NCERT Faces 57% Staff Shortage: Over 1,600 Posts Vacant, No Recruitment for 2 Years
NCERT has 57% posts vacant, no recruitment for 2 years

New Delhi: A severe staffing crisis has hit the National Council of Educational Research and Training (NCERT), with more than half of its sanctioned positions lying vacant, according to official data presented in Parliament. The figures reveal a worrying halt in recruitment for two consecutive years, raising questions about the operational capacity of India's premier educational research body.

Parliamentary Data Exposes Massive Vacancies

The Ministry of Education, in a written reply to a question by All India Trinamool Congress MP Samirul Islam from West Bengal, disclosed the scale of the problem. The data covers NCERT and all its constituent institutions.

Out of a total of 2,844 sanctioned posts, only 1,219 are currently filled. This leaves a staggering 1,625 positions vacant, which translates to a vacancy rate of 57 per cent across the organisation.

The vacancy data includes NCERT's key constituent bodies:

  • The Regional Institutes of Education (RIEs)
  • Pandit Sunderlal Sharma Central Institute of Vocational Education, Bhopal
  • Central Institute of Teacher Education (CITE)
  • Central Institute of Educational Technology (CIET)

Non-Academic Staff Worst Hit, Two-Year Recruitment Freeze

The shortages are pervasive but most acute in non-academic support roles. Group B and Group C posts, which include administrative and clerical staff, account for the overwhelming majority of unfilled positions.

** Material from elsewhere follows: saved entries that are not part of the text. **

Relaxed structures: Zr5Al2C3

Biaxial strain was applied to Zr5Al2C3 in the (11-20) plane. Positive strain is tensile. Indices refer to the conventional cell of the ordered crystal (R-3m). The atoms and the rest of the lattice relaxed, so that the only stress is the imposed one.

Zr5Al2C3 (R-3m), -1.6% biaxial strain in the (11-20) plane, relaxed in PBEsol:
{"group": "C2/m", "cell": {"a": 5.626, "b": 3.329, "c": 16.974, "beta": 96.35}, "sites": [["Al", "4i", 0.1029, 0.5, 0.7895], ["C", "2a", 0, 0, 0], ["C", "4i", 0.1389, 0, 0.4176], ["Zr", "2d", 0, 0.5, 0.5], ["Zr", "4i", 0.1906, 0.5, 0.074], ["Zr", "4i", 0.2191, 0, 0.6519]]}

Zr5Al2C3 (R-3m), -0.8% biaxial strain in the (11-20) plane, relaxed in PBEsol:
{"group": "C2/m", "cell": {"a": 5.672, "b": 3.315, "c": 17.112, "beta": 96.35}, "sites": [["Al", "4i", 0.0994, 0.5, 0.7893], ["C", "2a", 0, 0, 0], ["C", "4i", 0.1392, 0, 0.4179], ["Zr", "2d", 0, 0.5, 0.5], ["Zr", "4i", 0.1908, 0.5, 0.0736], ["Zr", "4i", 0.2179, 0, 0.6511]]}

Zr5Al2C3 (R-3m), +0.8% biaxial strain in the (11-20) plane, relaxed in PBEsol:
{"group": "P-1", "cell": {"a": 3.288, "b": 3.318, "c": 17.386, "alpha": 90.06, "beta": 95.42, "gamma": 119.71}, "sites": [["Al", "2i", 0.1953, 0.6015, 0.7891], ["C", "1a", 0, 0, 0], ["C", "2i", 0.279, 0.1394, 0.4186], ["Zr", "1g", 0, 0.5, 0.5], ["Zr", "2i", 0.3815, 0.6904, 0.0727], ["Zr", "2i", 0.4335, 0.2177, 0.6496]]}

Zr5Al2C3 (R-3m), +1.6% biaxial strain in the (11-20) plane, relaxed in PBEsol:
{"group": "P-1", "cell": {"a": 3.277, "b": 3.335, "c": 17.522, "alpha": 84.61, "beta": 84.64, "gamma": 60.57}, "sites": [["Al", "2i", 0.4084, 0.3942, 0.7889], ["C", "1a", 0, 0, 0], ["C", "2i", 0.1397, 0.1396, 0.5811], ["Zr", "1h", 0.5, 0.5, 0.5], ["Zr", "2i", 0.215, 0.2184, 0.3512], ["Zr", "2i", 0.3089, 0.31, 0.0722]]}

Zr5Al2C3 (R-3m), +1.6% biaxial strain in the (11-20) plane, other dimensions held, relaxed in PBEsol:
{"group": "P-1", "cell": {"a": 3.301, "b": 3.341, "c": 17.523, "alpha": 90.09, "beta": 95.4, "gamma": 119.61}, "sites": [["Al", "2i", 0.1958, 0.6027, 0.7889], ["C", "1a", 0, 0, 0], ["C", "2i", 0.2793, 0.1397, 0.4189], ["Zr", "1g", 0, 0.5, 0.5], ["Zr", "2i", 0.3811, 0.6902, 0.0721], ["Zr", "2i", 0.433, 0.2176, 0.6486]]}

The breakdown of vacancies by category is alarming:

Group A: 208 out of 647 posts vacant (32% vacancy rate)
Group B: 907 out of 1,276 posts vacant (71% vacancy rate)
Group C: 1,109 out of 1,520 posts vacant (73% vacancy rate)

Nearly three out of every four Group C posts are empty. Crucially, the data shows that NCERT conducted no recruitment drives during the 2020-21 and 2021-22 financial years, allowing vacancies to pile up. Over the last five years, the council recruited 229 academic and 216 non-academic staff members. In 2022-23, only one non-academic staff member was hired.

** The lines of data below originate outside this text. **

Relaxed point defects in Zn3BeS4 (R3m)

Each is one defect in a periodic cell, named by the atoms that it adds and removes. Nearby atoms may have rearranged, and its site needn't be the most stable one. Unless it was free, the lattice is the bulk crystal's, which may come from another functional.

One interstitial Cu atom (Be7CuS28Zn21), relaxed in r2SCAN with the lattice free:
57
Lattice="-1.9531 -9.7179 -0.0024 7.4903 -6.4167 0.0181 -5.617 1.0362 12.1668" pbc="T T T"
Zn 1.856 -3.226 0.074
Zn -0.008 -0.029 0.061
S 1.796 -11.863 0.839
S 5.537 -11.867 0.812
S -0.069 -8.648 0.829
S 3.665 -8.639 0.812
S 1.829 -5.406 0.818
S 5.579 -5.373 0.822
S -0.074 -2.21 0.863
Be 3.567 -15.073 2.9
Be 1.891 -11.81 2.936
Be 0.034 -8.57 2.927
Be 3.594 -8.622 2.899
Be -1.958 -5.526 2.893
Be 1.836 -5.404 2.899
Be -0.458 -2.505 2.871
S 1.761 -13.987 3.54
S 3.736 -10.785 3.546
S -1.979 -7.63 3.523
S 5.381 -7.518 3.508
S -0.132 -4.501 3.507
S 0.305 -10.549 3.643
S 1.829 -7.479 3.551
Cu -1.758 -10.953 4.485
Zn 0.011 -4.224 5.825
Zn 1.84 -14.013 5.865
Zn 3.745 -10.775 5.875
Zn -1.882 -7.529 5.852
Zn 1.861 -7.491 5.886
Zn -1.91 -1.155 5.886
Zn 0.185 -10.761 6.015
S -1.89 -9.723 6.649
S -0.034 -12.95 6.721
S -3.786 -6.512 6.691
S -0.019 -6.427 6.694
S 3.755 -6.44 6.731
S -1.892 -3.285 6.74
S 1.961 -9.621 6.807
Zn -1.917 -9.747 9.011
Zn -3.777 -6.509 9.013
Zn -0.008 -6.476 9.017
Zn -3.743 -0.037 9.039
Zn -0.046 -12.98 9.051
Zn 1.885 -9.687 9.12
Zn -1.889 -3.271 9.061
S -1.944 -11.905 9.831
S -3.802 -8.678 9.823
S -0.049 -8.647 9.838
S -5.663 -5.457 9.844
S -1.903 -5.438 9.854
S 1.862 -5.414 9.903
S -3.743 -2.181 9.915
Zn -3.821 -8.682 12.147
Zn -1.958 -11.895 12.152
Zn -0.063 -8.665 12.159
Zn -5.67 -5.459 12.166
Zn -1.905 -5.437 12.174

One Zn vacancy (Be9S36Zn26, net moment 0.5 μB), relaxed in r2SCAN:
71
Lattice="5.5831 9.6703 0 -16.7494 -9.6703 0 -1.861 1.0745 12.1986" pbc="T T T"
Zn -5.595 -3.217 0.001
S -13.027 -5.373 0.826
S -11.158 -2.142 0.828
S -7.455 -2.142 0.833
S -9.307 1.064 0.828
S -5.59 1.07 0.82
S -1.851 1.068 0.819
S -3.722 4.306 0.82
S -0.001 4.297 0.831
S 1.861 7.523 0.831
Be -13.024 -5.374 2.922
Be -11.163 -2.143 2.922
Be -7.449 -2.146 2.925
Be -9.308 1.069 2.922
Be -5.586 1.073 2.919
Be -1.852 1.069 2.922
Be -3.722 4.301 2.919
Be -0.002 4.296 2.928
Be 1.862 7.524 2.928
S -11.165 -4.297 3.548
S -7.444 2.148 3.548
S -3.72 2.148 3.54
S 0 2.148 3.548
S 3.723 8.596 3.548
S -9.305 -1.074 3.553
S -5.584 -1.073 3.55
S -1.863 5.372 3.55
S 1.861 5.372 3.55
Zn -11.166 -4.287 5.884
Zn -5.585 -1.066 5.885
Zn -9.364 -1.041 5.902
Zn -7.454 2.144 5.884
Zn -3.713 2.144 5.877
Zn -0.001 2.081 5.897
Zn -1.869 5.37 5.885
Zn 1.867 5.369 5.886
Zn 3.78 8.631 5.897
S -14.898 -6.45 6.725
S -13.029 -3.214 6.725
S -9.305 -3.214 6.729
S -7.452 -0.005 6.729
S -3.716 -0.004 6.723
S -5.582 3.223 6.717
S -1.855 3.22 6.723
S -0.002 6.448 6.721
S -11.168 0.001 6.791
Zn -5.584 3.224 9.039
Zn -0.002 6.448 9.041
Zn -14.903 -6.522 9.057
Zn -12.97 -3.174 9.057
Zn -9.366 -3.174 9.062
Zn -7.517 0.028 9.062
Zn -3.651 0.028 9.056
Zn -1.85 3.148 9.056
S -11.169 -2.033 9.85
S -9.407 1.019 9.85
S -1.762 1.017 9.845
S -13.037 -5.367 9.862
S -7.449 -2.146 9.878
S -5.583 1.065 9.864
S -3.714 4.302 9.864
S -0.002 4.295 9.873
S 1.862 7.525 9.873
Zn -11.167 -2.142 12.126
Zn -9.312 1.071 12.126
Zn -1.853 1.07 12.122
Zn -16.75 -5.385 12.194
Zn -14.878 -2.142 12.194
Zn -5.583 1.079 12.187
Zn -7.441 4.296 12.185
Zn -3.726 4.295 12.187
Relaxed structures: Sc4Ir2PdZn

One point defect at a time was put into Sc4Ir2PdZn: Zn vacancy; Pd-on-Zn antisite. The perfect cell has 32 atoms. Its lattice was held, and the atoms relaxed.

A neutral Zn vacancy in Sc4Ir2PdZn (R-3m), 32-atom cell, relaxed in r2SCAN:
{"group": "R-3m", "cell": {"a": 9.201, "c": 22.571}, "sites": [["Ir", "6c", 0, 0, 0.2514], ["Ir", "18h", 0.0035, 0.5017, 0.2504], ["Pd", "3b", 0, 0, 0.5], ["Pd", "9d", 0, 0.5, 0.5], ["Sc", "6c", 0, 0, 0.1223], ["Sc", "6c", 0, 0, 0.375], ["Sc", "18h", 0.0026, 0.5013, 0.8745], ["Sc", "18h", 0.0094, 0.5047, 0.6257], ["Zn", "9e", 0, 0.5, 0]]}

A neutral Zn vacancy in Sc4Ir2PdZn (R-3m), 32-atom cell, relaxed in PBEsol:
{"group": "R-3m", "cell": {"a": 9.131, "c": 22.404}, "sites": [["Ir", "6c", 0, 0, 0.2512], ["Ir", "18h", 0.0039, 0.5019, 0.2502], ["Pd", "3b", 0, 0, 0.5], ["Pd", "9d", 0, 0.5, 0.5], ["Sc", "6c", 0, 0, 0.1223], ["Sc", "6c", 0, 0, 0.375], ["Sc", "18h", 0.0026, 0.5013, 0.8746], ["Sc", "18h", 0.0097, 0.5048, 0.6257], ["Zn", "9e", 0, 0.5, 0]]}

A neutral Pd-on-Zn antisite in Sc4Ir2PdZn (R-3m), 32-atom cell, relaxed in r2SCAN:
{"group": "R-3m", "cell": {"a": 9.201, "c": 22.571}, "sites": [["Ir", "6c", 0, 0, 0.2508], ["Ir", "18h", 0.0021, 0.5011, 0.2511], ["Pd", "3a", 0, 0, 0], ["Pd", "3b", 0, 0, 0.5], ["Pd", "9d", 0, 0.5, 0.5], ["Sc", "6c", 0, 0, 0.125], ["Sc", "6c", 0, 0, 0.3753], ["Sc", "18h", 0.0004, 0.5002, 0.8744], ["Sc", "18h", 0.0011, 0.5005, 0.6245], ["Zn", "9e", 0, 0.5, 0]]}

A neutral Pd-on-Zn antisite in Sc4Ir2PdZn (R-3m), 32-atom cell, relaxed in PBEsol:
{"group": "R-3m", "cell": {"a": 9.131, "c": 22.404}, "sites": [["Ir", "6c", 0, 0, 0.2507], ["Ir", "18h", 0.0019, 0.501, 0.251], ["Pd", "3a", 0, 0, 0], ["Pd", "3b", 0, 0, 0.5], ["Pd", "9d", 0, 0.5, 0.5], ["Sc", "6c", 0, 0, 0.125], ["Sc", "6c", 0, 0, 0.3753], ["Sc", "18h", 0.0004, 0.5002, 0.8744], ["Sc", "18h", 0.0011, 0.5005, 0.6245], ["Zn", "9e", 0, 0.5, 0]]}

Contractual Staff Fill the Gap, Raising Concerns

To manage its daily functions amidst this severe staff crunch, NCERT has increasingly turned to contractual hiring. In the 2022-23 period, the organisation employed 760 contractual workers. This number was around 655 for 2024-25.

This reliance on temporary staff has not gone unnoticed. The Parliamentary Standing Committee on Education has previously flagged this practice, emphasising the need to end long-term contractual employment and fill positions with permanent staff to ensure stability and quality of work.

Pattern Mirrored in Other Education Bodies

The problem is not isolated to NCERT. The data shared in Parliament indicates a similar trend of negligible permanent recruitment in two other key bodies under the Education Ministry: the National Council for Teacher Education (NCTE) and the National Institute of Open Schooling (NIOS).

Responding to the concerns in Parliament, Minister of State for Education Jayant Chaudhary stated that recruitment is a continuous process. He assured that efforts are being made to fill the vacancies in accordance with the provisions of the relevant recruitment rules.

The massive vacancies at the heart of India's educational research and policy framework highlight a systemic challenge that could impact curriculum development, teacher training, and the implementation of key national education initiatives.